Sprint Nextel Corp's $2.1 billion offer to buy out Clearwire Corp appeared to be running into trouble on Thursday, as some shareholders said they wanted more money while Softbank Corp set a cap on how much Sprint could pay.
Sprint, which owns 50.45 percent of Clearwire, offered $2.90 per share for the rest of the company and said it would also provide interim financing of $800 million to the cash-strapped company. Any deal would need approval by Softbank, which has agreed to buy 70 percent of Sprint for about $20 billion.
Clearwire shareholders, who together hold about 7.6 percent of the company, criticized the Sprint offer on Thursday, with some saying that the No. 3 U.S. wireless carrier should raise its bid to at least $5 per share. Holders of at least 24.8 percent of Clearwire's outstanding stock, other than Sprint, need to approve the deal.

What the task requires
Using the article on Sprint's offer for Clearwire, answer the following.
1. What percentage of Clearwire does Sprint own?
2. How much interim financing did Sprint say it would provide?
3. What minimum bid per share did some of the critical Clearwire shareholders say Sprint should make?

Entries shown

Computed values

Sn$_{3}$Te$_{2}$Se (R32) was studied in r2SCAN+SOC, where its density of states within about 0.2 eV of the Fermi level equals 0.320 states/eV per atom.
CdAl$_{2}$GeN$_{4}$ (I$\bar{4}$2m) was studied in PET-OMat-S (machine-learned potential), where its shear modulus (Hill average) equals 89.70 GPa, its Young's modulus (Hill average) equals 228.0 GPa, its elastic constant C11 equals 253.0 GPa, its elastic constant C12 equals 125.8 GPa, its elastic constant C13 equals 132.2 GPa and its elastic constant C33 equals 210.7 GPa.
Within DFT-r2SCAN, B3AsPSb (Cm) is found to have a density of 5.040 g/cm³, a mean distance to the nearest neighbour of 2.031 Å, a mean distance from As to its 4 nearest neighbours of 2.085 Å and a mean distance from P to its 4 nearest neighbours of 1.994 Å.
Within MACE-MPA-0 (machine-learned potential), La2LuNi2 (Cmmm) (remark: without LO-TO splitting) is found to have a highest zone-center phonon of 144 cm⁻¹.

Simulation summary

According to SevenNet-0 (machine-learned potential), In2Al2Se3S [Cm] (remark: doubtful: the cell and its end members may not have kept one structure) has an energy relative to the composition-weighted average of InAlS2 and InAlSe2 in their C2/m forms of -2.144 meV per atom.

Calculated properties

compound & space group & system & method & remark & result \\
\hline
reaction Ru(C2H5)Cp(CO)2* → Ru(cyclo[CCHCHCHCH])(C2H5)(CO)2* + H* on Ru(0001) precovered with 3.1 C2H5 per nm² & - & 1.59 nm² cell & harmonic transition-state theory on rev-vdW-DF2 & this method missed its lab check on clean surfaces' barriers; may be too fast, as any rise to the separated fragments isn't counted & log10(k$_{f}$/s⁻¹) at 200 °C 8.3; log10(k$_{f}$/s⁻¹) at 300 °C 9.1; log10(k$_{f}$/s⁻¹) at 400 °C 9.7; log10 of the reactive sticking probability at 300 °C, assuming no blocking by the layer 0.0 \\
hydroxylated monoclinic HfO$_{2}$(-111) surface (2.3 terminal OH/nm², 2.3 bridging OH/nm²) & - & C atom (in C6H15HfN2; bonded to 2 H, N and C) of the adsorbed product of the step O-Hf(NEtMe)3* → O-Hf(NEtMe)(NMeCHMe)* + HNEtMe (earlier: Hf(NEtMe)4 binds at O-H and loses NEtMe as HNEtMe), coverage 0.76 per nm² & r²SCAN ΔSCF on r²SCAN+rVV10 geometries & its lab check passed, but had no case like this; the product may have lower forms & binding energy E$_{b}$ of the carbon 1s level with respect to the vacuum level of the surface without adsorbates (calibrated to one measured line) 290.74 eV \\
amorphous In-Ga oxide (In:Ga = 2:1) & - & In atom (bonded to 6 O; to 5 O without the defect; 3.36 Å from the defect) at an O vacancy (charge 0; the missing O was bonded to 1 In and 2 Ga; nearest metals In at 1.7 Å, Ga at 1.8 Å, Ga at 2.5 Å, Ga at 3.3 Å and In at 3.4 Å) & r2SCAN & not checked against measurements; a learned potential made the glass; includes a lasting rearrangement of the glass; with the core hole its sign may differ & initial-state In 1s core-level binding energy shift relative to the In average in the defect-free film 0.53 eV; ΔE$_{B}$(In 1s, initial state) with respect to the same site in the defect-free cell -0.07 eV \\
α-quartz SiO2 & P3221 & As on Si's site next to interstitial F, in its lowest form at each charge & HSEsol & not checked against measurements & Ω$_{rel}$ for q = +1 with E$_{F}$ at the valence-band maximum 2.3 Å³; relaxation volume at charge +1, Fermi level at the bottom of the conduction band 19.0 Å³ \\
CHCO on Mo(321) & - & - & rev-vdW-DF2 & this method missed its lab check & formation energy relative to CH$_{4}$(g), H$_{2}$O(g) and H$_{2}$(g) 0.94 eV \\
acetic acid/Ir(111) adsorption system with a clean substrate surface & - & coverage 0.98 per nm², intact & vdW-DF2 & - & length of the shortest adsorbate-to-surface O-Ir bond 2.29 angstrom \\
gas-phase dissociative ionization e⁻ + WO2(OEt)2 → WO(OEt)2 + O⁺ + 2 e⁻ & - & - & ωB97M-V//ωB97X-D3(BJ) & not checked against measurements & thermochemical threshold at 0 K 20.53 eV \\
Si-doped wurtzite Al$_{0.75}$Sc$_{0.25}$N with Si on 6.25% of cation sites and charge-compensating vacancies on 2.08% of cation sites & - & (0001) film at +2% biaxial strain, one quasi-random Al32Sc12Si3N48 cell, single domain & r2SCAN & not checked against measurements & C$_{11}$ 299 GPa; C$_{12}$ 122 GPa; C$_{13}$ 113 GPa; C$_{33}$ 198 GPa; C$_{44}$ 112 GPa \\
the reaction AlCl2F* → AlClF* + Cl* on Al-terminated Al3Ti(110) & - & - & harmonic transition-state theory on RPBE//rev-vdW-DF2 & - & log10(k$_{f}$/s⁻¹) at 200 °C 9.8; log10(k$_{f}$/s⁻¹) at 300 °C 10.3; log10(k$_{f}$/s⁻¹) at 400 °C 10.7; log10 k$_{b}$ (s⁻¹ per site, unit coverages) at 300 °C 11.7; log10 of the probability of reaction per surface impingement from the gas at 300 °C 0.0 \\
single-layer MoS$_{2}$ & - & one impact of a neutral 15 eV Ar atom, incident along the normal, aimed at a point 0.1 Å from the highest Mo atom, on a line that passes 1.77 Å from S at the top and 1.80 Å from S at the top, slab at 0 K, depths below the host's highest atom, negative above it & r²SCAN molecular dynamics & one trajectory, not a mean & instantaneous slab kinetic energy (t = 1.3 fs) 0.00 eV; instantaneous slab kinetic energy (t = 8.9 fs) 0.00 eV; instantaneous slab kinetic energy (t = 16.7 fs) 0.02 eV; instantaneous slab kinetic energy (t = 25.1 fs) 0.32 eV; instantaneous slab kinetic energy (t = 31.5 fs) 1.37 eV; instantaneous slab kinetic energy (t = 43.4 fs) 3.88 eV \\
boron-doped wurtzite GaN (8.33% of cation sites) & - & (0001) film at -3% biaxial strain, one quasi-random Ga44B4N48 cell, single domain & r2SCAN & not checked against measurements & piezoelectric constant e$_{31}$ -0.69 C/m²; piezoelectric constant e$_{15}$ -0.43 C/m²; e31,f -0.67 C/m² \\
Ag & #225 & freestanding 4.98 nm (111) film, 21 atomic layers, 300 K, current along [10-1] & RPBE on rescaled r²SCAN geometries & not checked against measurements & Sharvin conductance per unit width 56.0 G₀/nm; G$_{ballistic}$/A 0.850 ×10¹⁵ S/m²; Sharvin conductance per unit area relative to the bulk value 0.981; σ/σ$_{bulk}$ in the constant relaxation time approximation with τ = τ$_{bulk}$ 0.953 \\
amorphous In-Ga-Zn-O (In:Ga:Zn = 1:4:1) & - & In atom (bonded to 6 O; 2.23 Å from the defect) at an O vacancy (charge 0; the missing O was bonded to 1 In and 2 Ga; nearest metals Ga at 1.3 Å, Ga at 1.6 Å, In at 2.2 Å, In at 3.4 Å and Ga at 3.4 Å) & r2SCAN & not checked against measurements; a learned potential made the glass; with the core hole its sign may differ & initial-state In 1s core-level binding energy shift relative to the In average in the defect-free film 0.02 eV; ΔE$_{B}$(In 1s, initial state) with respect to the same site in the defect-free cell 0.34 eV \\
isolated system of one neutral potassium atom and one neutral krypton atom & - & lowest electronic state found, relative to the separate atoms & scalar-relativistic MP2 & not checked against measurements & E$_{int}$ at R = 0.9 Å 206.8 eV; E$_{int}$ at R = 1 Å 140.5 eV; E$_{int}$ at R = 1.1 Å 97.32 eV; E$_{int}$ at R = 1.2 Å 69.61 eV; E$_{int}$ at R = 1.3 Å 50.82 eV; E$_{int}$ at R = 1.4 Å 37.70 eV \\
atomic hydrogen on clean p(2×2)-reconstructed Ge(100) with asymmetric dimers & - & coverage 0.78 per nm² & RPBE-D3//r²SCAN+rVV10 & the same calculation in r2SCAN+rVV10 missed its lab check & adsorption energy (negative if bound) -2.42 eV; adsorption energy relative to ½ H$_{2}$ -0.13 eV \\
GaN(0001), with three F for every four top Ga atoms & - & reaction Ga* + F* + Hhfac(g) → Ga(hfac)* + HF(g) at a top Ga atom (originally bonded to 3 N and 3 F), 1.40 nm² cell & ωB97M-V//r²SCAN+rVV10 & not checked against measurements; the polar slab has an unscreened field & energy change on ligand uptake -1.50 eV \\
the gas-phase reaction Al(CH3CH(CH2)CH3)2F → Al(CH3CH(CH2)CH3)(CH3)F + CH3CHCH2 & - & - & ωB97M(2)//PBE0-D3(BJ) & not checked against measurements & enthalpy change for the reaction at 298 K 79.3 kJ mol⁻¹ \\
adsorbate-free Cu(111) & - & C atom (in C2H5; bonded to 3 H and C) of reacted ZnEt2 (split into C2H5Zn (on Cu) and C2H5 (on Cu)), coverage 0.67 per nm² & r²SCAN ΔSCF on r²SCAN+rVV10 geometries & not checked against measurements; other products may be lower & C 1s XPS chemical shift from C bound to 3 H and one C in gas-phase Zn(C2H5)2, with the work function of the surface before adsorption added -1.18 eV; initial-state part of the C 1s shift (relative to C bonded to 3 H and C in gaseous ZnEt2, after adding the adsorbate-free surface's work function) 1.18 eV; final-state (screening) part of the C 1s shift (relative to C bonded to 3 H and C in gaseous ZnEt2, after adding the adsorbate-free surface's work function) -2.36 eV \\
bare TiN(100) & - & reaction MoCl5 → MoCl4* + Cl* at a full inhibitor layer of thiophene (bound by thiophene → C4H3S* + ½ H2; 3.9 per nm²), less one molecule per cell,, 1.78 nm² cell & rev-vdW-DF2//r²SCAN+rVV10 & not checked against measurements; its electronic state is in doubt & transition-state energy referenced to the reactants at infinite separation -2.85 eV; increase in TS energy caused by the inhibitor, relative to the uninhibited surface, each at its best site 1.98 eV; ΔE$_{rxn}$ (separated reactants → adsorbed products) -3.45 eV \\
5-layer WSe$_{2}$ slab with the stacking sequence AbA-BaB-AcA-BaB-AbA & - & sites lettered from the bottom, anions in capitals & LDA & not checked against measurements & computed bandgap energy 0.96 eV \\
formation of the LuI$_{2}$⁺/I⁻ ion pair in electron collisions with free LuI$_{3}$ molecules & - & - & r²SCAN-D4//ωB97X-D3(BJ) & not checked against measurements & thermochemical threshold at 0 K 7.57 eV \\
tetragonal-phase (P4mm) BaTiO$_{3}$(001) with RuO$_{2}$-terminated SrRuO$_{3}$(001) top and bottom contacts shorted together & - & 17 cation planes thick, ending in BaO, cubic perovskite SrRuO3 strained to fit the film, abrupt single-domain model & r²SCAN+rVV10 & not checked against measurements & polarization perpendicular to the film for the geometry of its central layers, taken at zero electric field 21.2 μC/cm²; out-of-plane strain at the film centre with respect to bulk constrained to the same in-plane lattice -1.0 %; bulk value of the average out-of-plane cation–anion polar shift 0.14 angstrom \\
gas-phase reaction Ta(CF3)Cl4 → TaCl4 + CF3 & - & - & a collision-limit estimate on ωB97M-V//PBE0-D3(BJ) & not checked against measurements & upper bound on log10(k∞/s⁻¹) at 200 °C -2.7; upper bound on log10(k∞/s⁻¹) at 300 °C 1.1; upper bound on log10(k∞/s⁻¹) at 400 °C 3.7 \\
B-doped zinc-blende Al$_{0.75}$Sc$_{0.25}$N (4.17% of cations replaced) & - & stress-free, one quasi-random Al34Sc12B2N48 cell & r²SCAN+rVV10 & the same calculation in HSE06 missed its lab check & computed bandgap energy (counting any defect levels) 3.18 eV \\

--

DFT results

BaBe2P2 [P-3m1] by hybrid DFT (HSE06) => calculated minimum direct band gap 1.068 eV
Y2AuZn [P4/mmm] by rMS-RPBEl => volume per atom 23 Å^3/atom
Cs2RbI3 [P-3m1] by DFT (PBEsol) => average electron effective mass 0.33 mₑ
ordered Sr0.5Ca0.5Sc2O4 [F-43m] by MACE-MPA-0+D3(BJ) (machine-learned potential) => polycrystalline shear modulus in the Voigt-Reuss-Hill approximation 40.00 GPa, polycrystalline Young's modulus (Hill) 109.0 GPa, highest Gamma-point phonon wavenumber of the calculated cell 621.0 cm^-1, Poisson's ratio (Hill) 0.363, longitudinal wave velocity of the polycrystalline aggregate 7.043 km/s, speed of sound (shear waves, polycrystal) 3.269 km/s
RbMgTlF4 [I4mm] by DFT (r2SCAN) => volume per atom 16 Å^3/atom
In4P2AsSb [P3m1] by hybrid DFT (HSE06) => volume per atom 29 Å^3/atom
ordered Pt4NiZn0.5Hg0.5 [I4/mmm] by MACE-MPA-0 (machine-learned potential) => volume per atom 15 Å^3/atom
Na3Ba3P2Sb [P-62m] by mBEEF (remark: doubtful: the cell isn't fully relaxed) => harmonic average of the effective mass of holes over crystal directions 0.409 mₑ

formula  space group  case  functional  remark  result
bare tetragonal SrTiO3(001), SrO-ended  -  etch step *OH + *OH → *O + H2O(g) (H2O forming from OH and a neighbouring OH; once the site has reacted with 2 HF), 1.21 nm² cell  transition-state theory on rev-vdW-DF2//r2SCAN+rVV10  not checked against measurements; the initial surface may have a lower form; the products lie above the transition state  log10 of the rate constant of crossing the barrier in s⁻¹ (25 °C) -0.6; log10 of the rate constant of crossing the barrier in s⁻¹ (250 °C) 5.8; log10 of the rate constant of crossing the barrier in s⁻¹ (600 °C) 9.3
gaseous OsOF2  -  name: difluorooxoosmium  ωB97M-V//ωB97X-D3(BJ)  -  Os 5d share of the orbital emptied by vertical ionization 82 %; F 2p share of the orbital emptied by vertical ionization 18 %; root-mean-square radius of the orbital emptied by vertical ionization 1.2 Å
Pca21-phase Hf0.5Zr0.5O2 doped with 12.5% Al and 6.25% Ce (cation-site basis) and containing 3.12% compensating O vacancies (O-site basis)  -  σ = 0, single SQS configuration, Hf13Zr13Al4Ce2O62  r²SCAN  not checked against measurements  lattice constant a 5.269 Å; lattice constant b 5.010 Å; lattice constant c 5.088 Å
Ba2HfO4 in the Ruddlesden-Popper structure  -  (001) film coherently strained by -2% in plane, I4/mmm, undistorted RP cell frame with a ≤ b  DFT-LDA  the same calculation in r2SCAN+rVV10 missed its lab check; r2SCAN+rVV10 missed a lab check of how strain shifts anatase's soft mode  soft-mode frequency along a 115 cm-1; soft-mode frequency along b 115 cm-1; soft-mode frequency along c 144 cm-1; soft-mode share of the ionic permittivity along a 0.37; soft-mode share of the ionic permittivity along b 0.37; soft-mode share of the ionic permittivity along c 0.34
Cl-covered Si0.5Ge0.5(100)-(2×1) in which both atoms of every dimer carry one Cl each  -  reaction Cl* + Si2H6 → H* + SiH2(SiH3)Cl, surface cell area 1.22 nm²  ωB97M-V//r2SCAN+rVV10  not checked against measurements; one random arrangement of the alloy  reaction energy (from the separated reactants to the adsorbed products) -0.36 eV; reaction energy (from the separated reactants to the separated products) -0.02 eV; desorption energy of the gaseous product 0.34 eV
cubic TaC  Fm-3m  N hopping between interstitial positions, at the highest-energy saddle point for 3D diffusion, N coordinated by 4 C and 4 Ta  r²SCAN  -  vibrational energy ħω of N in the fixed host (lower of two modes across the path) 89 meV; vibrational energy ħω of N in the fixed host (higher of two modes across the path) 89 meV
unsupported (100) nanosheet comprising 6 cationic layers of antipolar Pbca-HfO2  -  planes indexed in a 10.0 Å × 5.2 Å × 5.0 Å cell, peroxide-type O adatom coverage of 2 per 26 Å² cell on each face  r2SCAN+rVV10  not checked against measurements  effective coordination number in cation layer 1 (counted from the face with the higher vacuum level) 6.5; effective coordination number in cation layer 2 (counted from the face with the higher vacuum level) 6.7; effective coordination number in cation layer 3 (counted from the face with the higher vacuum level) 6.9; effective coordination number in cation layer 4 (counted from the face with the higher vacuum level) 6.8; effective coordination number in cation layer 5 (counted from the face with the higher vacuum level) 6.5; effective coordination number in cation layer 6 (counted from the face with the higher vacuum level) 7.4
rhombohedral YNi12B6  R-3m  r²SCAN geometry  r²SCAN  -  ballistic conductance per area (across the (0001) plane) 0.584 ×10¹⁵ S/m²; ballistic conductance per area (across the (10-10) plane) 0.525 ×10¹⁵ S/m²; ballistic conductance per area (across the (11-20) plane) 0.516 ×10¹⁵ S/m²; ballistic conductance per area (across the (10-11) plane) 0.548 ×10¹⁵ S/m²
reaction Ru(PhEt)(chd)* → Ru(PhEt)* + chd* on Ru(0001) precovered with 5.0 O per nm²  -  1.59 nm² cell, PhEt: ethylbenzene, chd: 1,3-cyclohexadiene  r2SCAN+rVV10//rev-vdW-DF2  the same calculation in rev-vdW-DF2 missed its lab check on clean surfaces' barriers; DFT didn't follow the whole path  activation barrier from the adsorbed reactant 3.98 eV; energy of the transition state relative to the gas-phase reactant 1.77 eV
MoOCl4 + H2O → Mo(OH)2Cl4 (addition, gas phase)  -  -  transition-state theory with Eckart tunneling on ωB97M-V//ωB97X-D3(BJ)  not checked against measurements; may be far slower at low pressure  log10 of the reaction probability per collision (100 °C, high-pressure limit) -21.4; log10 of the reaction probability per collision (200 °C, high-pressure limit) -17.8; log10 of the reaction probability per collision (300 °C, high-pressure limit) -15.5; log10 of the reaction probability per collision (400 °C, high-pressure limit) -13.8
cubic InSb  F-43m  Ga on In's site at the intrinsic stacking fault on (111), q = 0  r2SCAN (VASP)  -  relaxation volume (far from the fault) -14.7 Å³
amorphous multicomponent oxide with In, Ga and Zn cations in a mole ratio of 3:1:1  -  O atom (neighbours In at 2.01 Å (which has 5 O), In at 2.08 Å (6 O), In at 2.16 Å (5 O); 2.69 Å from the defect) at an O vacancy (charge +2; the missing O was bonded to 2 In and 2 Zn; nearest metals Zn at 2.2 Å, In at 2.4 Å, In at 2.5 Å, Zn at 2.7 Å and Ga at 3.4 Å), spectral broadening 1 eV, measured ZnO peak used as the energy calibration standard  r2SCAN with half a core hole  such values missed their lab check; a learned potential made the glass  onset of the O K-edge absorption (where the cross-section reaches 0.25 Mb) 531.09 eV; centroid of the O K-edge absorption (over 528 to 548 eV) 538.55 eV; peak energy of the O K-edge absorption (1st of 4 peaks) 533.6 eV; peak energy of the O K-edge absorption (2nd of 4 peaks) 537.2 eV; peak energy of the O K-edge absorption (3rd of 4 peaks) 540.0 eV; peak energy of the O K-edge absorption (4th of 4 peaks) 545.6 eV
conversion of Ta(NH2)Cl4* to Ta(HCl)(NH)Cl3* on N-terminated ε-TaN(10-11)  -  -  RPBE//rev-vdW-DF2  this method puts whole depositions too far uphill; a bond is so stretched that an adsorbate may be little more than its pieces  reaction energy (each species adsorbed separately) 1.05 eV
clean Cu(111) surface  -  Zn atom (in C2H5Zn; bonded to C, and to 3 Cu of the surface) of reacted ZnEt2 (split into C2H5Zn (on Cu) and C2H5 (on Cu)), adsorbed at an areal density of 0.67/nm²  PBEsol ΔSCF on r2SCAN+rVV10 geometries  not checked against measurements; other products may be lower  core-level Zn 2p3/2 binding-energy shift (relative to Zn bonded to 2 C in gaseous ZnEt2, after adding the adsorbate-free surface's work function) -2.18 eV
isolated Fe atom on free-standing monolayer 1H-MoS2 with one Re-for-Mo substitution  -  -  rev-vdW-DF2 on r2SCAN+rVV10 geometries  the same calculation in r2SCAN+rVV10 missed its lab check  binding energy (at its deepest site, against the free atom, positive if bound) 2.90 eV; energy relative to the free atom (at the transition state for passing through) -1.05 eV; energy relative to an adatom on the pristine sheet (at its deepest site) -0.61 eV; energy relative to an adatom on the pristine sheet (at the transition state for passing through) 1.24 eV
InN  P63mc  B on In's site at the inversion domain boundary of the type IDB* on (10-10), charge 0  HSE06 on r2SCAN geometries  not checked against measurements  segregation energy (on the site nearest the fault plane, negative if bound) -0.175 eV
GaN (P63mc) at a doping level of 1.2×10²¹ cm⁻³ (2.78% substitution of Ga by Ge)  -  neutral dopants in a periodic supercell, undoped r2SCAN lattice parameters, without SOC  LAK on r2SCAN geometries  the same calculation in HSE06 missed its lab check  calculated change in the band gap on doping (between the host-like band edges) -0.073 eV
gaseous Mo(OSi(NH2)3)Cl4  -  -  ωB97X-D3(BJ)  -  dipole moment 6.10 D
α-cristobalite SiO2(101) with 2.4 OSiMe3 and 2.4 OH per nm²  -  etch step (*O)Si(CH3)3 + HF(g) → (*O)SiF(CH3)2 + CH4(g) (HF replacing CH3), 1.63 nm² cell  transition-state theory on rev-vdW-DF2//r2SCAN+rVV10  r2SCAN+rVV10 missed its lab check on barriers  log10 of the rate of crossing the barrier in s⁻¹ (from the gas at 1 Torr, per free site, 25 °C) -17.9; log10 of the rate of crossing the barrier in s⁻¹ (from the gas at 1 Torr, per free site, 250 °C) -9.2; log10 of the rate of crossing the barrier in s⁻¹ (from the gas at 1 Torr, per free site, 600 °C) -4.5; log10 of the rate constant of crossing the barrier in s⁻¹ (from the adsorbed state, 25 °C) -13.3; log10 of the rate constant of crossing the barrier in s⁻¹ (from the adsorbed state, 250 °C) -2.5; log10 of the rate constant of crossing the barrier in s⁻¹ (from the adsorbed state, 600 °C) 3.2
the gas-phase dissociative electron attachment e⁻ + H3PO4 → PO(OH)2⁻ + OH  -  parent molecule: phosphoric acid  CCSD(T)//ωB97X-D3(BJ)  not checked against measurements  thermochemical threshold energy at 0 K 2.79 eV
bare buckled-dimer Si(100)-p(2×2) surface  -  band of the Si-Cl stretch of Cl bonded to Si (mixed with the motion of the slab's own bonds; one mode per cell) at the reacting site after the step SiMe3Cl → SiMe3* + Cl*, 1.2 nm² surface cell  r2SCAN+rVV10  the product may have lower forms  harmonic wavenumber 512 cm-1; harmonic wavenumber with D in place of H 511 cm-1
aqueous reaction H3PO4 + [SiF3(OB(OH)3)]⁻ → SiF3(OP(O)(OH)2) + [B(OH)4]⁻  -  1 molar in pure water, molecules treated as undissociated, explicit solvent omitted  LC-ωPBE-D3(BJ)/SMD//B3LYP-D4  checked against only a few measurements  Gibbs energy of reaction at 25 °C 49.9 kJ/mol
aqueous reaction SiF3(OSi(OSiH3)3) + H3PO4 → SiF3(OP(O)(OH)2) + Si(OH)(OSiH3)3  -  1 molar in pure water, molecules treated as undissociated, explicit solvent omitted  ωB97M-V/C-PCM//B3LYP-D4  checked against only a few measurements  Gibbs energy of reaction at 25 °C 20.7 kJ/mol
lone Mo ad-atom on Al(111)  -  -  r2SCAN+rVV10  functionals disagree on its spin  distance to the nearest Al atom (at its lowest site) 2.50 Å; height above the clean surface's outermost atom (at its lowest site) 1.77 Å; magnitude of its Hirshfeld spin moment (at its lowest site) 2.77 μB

Reply to the task
1. 50.45 percent
2. $800 million
3. $5 per share